Just getting in to the first video… I’m not able to unzip on google colab, I get this error ( I believe I got the same error trying to do the exact same thing on Paperspace a few weeks ago) :
End-of-central-directory signature not found. Either this file is not
a zipfile, or it constitutes one disk of a multi-part archive. In the
latter case the central directory and zipfile comment will be found on
the last disk(s) of this archive.
unzip: cannot find zipfile directory in one of or, and cannot find, period.

I also tried just downloading the file to my local machine, unzipped it, and then not sure how to use something like scp (what is my username & pw at google colab??) Any help is appreciated.

(Ankit Goila) #535

There isn’t a separate notebook for every lesson. Jeremy instead works through these 5 notebooks and discusses a lot more topics throughout the 12 lessons. Hope that helps. :slight_smile:

(Ankit Goila) #536

I also got a similar error the first time I tried downloading the zip file to Crestle. It’s easier if you use the kaggle-api to download the data.

Here’s a good example of using the api for downloading in Colab.

After following those steps, you can download the bulldozers dataset using:

!kaggle competitions download -c bluebook-for-bulldozers

(Afshin Mokhtari) #537

Thanks… I dont know where the kaggle competitions command above put the files but then I looked at the api docs and found how to tell it explicitly to put the goods in the ~/data/bulldozers directory.

And now I know about the Kaggle API too :slight_smile:

Thanks again

(Matthew Rosenthal) #541

How does l2 regularization improve accuracy?

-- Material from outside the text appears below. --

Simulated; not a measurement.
{"molecule": "VF4", "what": "The cross section and rate for the ionisation of vanadium tetrafluoride by electrons, with its polarisability, in the gas", "formula": "F4V", "about": "Each species is calculated as one molecule in vacuum, in its lowest form found. Molecules are chosen to fill series, and some have never been made.", "series": ["The ions of MF4, in the gas", "The ions of VX4, in the gas", "The ions of VFₙ, in the gas"], "method": {"structure": "The lowest form found of the neutral, a doublet, from starts that the learned potential OrbMol-v2 proposed. It was relaxed in ωB97X-D3(BJ), in PySCF.", "cross_section": "The binary-encounter-Bethe (BEB) model of Kim and Rudd (Phys. Rev. A 50, 3954), a formula with no fitted constant, on the binding and kinetic energies of Hartree–Fock orbitals from PySCF 2.15.1. Those are in def2-TZVP. The highest level is moved to ωB97M-V's vertical ionisation energy, and the others keep Hartree–Fock's, which are often too deep. The rates depend strongly on those levels, so they're rougher than the peak. It's the total over all the ions that a collision gives, but leaves out excitation followed by autoionisation. Atoms beyond Ne have that basis uncontracted, and SBKJC core potentials, after Huo and Kim (Chem. Phys. Lett. 319, 576). Ionisation from those cores is left out. With a transition metal, Hartree–Fock can settle in another electronic state than DFT's, which wasn't tested for here. Where a repeat of such a molecule found another state, the peak moved by up to 14%.", "dipole_and_polarisability": "ωB97M-V without its VV10 term, in PySCF, with all electrons in x2c-TZVPPall and diffuse functions. The polarisability is the electronic part alone, from the dipole in small static fields."}, "checks_against_measurements": ["On 1 measured peak cross section of a transition metal's compound, BEB is off by 0.30 Å² (2.0%), but that is too few to judge.", "The rates, and the cross sections away from the peak, aren't checked.", "On 16 measured polarisabilities (of hydrides, halides, three metallocenes and OsO4), ωB97M-V is off by a mean of 0.31 Å³ (3.6%), which passes the limit of 6% that was set beforehand, as do its trends. It had no case like this one, so this counts as unchecked."], "doubts": ["Some of these results are doubtful; see the notes after them."], "vertical_ionisation_energy_eV": {"ωB97M-V": 11.2, "PBE0-D3(BJ)": 11.03, "r²SCAN-D4": 10.22, "B2GP-PLYP-D3(BJ)": 10.41, "CCSD(T)": 10.71}, "Hartree–Fock_orbitals_[binding_eV,kinetic_eV,electrons]": [[16.6, 126.7, 1, "moved to the ionisation energy"], [18.1, 86.0, 6], [18.9, 82.5, 6], [19.3, 80.9, 2], [19.8, 83.3, 7], [20.2, 87.4, 2], [22.2, 111.1, 1], [43.4, 107.9, 8], [60.1, 74.8, 1], [62.1, 75.1, 2], [63.8, 75.7, 2], [65.2, 76.1, 1], [94.4, 41.6, 1], [96.8, 41.8, 1], [716.4, 1013.4, 8]], "BEB_cross_section_Å²": {"12 eV": 0.0147, "15 eV": 0.0736, "20 eV": 0.332, "30 eV": 2.22, "50 eV": 4.45, "70 eV": 5.53, "100 eV": 6.18, "200 eV": 5.99, "500 eV": 4.13, "1000 eV": 2.68}, "its_peak": {"eV": 130, "Å²": 6.31}, "BEB_rate_coefficient_for_Maxwellian_electrons_m³_per_s": {"kT = 2 eV": {"value": 1.3e-17, "with_the_methods'_highest_and_lowest_ionisation_energies": [1.3e-17, 2.2e-17]}, "kT = 3 eV": {"value": 1.8e-16, "with_the_methods'_highest_and_lowest_ionisation_energies": [1.8e-16, 2.3e-16]}, "kT = 5 eV": {"value": 2.2e-15, "with_the_methods'_highest_and_lowest_ionisation_energies": [2.2e-15, 2.5e-15]}, "kT = 10 eV": {"value": 2.1e-14, "with_the_methods'_highest_and_lowest_ionisation_energies": [2.1e-14, 2.2e-14]}}, "in_ωB97M-V": {"dipole_moment_D": 0.0, "mean_polarisability_Å³": 5.0}, "atoms_in_ωB97X-D3(BJ)_Å": "V 0.000 0.000 0.000; F 0.579 -1.392 -0.824; F 0.871 1.458 -0.262; F 0.136 -0.343 1.678; F -1.588 0.277 -0.594", "notes_on_the_results": {"doubts": ["ωB97M-V is 0.49 eV from CCSD(T) for the vertical ionisation energy, so the main value is unsure.", "CCSD(T) is unsure, since its triples move it by 1.44 eV for the vertical ionisation energy.", "VF4 keeps 1 imaginary mode, of up to 88i cm⁻¹, which pushing the atoms that way didn't remove."]}, "run_times": ["ωB97X-D3(BJ) relaxations of a neutral species, with its vibrations, and its single points in four functionals and with spin–orbit coupling, and its ions at that structure, its Hartree–Fock orbitals and its dipole in small fields, in PySCF (5 atoms): 774 s on 4 vCPUs (AMD EPYC)."]}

My understanding of l2 regularization is that it penalizes weights that are far from 0. We are adding a term to the loss function which increases squared with the weight value. So this will force the minimization of the loss function to look for weights that are closer to 0.

Why does that improve accuracy?

(abhik) #542

I have one question, from the MOOC ML course, and really appreciate your help. In Jeremy’s notebook - he uses split_val function to create the validation set (which is the last 12k rows from the data). That being set however, when we are doing set_rf_examples(5000) , it takes random samples from the entire training set for building individual trees for the RF. Isn’t is possible (though the chances are less likely), that some of the samples that went into the validation set may also get picked while building some of the trees in the RF.

Isn’t the general rule of thumb that the train and validation sample kept separate ?. here is the sample code I am referring to -

def split_vals(a,n): return a[:n], a[n:]
n_valid = 12000
n_trn = len(df_trn)-n_valid
X_train, X_valid = split_vals(df_trn, n_trn)
y_train, y_valid = split_vals(y_trn, n_trn)
raw_train, raw_valid = split_vals(df_raw, n_trn)


Really appreciate your help. If this is answered in other section or other following sessions, I apologize and can read / listen to it, Thanks for your help.

(Jeremy Howard) #544

We only pass the training set to the RF, not the validation set.